▶ _ASSIGNMENT_:
Please print the entries below exactly, from the line with "substitution 0.9 eV |" through the line with "E_f 3.3 eV |", including both of those lines and leaving out all others.

━━━━━ SOURCE INFORMATION ━━━━━

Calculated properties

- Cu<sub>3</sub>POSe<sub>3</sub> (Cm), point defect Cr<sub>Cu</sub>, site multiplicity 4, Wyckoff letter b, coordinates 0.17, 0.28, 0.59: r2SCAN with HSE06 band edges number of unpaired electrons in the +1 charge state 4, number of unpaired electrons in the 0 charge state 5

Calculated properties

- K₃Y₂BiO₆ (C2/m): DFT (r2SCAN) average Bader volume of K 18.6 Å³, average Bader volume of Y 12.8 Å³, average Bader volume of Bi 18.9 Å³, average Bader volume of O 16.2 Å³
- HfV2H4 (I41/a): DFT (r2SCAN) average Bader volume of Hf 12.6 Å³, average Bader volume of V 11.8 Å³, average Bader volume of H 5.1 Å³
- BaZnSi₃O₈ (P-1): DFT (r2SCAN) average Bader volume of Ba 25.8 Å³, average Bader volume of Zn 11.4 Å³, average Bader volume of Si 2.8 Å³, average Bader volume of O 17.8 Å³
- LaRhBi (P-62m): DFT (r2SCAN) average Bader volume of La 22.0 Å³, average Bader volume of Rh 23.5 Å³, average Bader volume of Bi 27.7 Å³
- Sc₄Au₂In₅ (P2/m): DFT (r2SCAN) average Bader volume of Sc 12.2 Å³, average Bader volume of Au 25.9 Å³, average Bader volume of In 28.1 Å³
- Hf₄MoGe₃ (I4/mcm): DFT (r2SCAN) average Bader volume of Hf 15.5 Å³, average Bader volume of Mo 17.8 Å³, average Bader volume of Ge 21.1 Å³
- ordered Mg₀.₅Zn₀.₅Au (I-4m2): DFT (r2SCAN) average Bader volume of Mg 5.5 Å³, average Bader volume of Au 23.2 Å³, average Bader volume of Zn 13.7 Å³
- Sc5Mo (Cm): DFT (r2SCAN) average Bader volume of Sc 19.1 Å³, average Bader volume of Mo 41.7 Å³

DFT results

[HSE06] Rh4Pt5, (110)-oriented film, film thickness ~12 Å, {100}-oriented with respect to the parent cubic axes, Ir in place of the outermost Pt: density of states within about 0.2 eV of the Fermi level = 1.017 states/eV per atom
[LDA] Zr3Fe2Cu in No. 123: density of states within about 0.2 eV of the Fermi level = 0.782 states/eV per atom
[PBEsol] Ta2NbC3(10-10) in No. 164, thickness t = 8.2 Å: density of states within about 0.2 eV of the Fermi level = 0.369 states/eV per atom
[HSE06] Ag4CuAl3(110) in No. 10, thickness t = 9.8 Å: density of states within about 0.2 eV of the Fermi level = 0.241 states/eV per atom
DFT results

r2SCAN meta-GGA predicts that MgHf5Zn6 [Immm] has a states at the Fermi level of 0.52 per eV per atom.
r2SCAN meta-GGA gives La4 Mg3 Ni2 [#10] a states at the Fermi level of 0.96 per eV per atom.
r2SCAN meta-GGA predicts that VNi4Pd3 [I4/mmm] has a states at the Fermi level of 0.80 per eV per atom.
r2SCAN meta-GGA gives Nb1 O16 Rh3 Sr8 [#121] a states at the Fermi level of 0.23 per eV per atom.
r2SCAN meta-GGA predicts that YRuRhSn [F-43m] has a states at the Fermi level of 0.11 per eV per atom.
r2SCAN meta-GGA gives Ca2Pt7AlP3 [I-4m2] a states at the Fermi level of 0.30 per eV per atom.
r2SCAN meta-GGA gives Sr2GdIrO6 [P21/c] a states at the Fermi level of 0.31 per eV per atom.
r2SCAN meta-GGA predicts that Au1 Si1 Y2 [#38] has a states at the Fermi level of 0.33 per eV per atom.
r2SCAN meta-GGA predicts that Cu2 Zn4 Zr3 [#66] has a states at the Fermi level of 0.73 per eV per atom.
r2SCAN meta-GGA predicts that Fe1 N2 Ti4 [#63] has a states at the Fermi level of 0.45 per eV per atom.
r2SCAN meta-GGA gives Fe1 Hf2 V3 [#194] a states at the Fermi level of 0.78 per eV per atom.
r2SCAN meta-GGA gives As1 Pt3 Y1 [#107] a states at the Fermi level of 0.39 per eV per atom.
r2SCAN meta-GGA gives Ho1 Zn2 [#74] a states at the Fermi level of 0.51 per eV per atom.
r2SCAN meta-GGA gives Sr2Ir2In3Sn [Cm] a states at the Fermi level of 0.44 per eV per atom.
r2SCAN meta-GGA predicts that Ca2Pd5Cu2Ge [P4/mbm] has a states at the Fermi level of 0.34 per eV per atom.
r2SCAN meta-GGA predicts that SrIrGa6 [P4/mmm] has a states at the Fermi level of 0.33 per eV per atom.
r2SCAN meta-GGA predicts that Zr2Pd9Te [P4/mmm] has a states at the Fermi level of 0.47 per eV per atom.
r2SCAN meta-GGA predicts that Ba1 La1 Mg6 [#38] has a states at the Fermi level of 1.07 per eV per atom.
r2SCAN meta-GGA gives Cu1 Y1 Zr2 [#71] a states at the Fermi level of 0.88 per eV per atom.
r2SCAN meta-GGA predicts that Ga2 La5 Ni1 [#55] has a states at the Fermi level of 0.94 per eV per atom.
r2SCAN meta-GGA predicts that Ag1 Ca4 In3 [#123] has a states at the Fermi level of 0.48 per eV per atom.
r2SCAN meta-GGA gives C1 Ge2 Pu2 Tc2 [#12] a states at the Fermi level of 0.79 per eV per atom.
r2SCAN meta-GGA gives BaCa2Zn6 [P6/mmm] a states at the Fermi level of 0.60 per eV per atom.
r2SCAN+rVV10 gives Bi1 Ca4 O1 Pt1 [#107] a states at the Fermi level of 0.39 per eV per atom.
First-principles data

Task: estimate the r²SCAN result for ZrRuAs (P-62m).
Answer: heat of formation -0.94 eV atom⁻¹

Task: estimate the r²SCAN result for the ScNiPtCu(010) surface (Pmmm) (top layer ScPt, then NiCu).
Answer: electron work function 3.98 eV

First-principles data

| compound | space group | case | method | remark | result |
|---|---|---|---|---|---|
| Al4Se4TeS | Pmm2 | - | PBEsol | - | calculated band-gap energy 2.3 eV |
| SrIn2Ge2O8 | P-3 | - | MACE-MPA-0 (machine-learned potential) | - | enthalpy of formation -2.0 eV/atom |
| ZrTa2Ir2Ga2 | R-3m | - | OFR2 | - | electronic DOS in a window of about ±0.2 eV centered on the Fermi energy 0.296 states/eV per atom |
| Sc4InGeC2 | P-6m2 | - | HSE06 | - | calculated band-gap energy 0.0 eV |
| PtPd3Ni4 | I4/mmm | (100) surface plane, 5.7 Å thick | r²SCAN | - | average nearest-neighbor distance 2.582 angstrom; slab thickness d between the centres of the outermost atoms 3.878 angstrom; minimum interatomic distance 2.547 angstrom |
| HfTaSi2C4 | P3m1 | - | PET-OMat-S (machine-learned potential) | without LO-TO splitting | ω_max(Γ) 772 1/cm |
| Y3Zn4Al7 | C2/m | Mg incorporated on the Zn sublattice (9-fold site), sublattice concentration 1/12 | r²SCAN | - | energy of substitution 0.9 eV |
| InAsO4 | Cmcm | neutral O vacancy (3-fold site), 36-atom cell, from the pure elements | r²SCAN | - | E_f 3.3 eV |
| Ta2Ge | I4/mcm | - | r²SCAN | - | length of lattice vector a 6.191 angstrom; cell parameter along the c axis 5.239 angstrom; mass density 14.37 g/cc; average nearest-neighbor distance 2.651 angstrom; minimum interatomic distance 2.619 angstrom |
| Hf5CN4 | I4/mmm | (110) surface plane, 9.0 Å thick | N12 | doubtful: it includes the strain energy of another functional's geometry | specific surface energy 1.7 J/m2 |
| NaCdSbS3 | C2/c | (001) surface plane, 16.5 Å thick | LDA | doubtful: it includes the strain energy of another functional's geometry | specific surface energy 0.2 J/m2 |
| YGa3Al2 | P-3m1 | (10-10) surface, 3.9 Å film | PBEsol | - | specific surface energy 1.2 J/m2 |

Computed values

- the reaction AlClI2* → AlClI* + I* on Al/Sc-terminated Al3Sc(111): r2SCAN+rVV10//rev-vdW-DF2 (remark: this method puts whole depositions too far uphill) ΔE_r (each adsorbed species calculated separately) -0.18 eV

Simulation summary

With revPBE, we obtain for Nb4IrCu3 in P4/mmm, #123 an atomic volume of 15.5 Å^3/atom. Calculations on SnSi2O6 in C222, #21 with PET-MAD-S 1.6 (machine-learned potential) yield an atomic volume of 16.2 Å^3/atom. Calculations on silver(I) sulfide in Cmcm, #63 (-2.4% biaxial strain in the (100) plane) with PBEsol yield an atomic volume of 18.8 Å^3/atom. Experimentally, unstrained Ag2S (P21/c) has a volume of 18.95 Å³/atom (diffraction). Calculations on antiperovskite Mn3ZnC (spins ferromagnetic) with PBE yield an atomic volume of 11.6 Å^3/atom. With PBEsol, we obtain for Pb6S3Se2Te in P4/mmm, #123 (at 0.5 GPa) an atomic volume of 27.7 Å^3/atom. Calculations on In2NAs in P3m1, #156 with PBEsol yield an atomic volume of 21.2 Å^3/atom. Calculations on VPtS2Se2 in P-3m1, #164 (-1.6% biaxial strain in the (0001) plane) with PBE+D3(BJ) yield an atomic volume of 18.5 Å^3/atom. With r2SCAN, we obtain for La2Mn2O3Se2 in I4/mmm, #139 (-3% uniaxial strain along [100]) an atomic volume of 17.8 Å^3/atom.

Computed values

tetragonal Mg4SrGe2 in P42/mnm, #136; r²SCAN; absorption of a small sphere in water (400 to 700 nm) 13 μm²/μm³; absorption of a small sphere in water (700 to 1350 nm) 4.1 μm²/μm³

━━━━━

▶ _ANSWER SECTION_:
| Y3Zn4Al7 | C2/m | Mg incorporated on the Zn sublattice (9-fold site), sublattice concentration 1/12 | r²SCAN | - | energy of substitution 0.9 eV |
| InAsO4 | Cmcm | neutral O vacancy (3-fold site), 36-atom cell, from the pure elements | r²SCAN | - | E_f 3.3 eV |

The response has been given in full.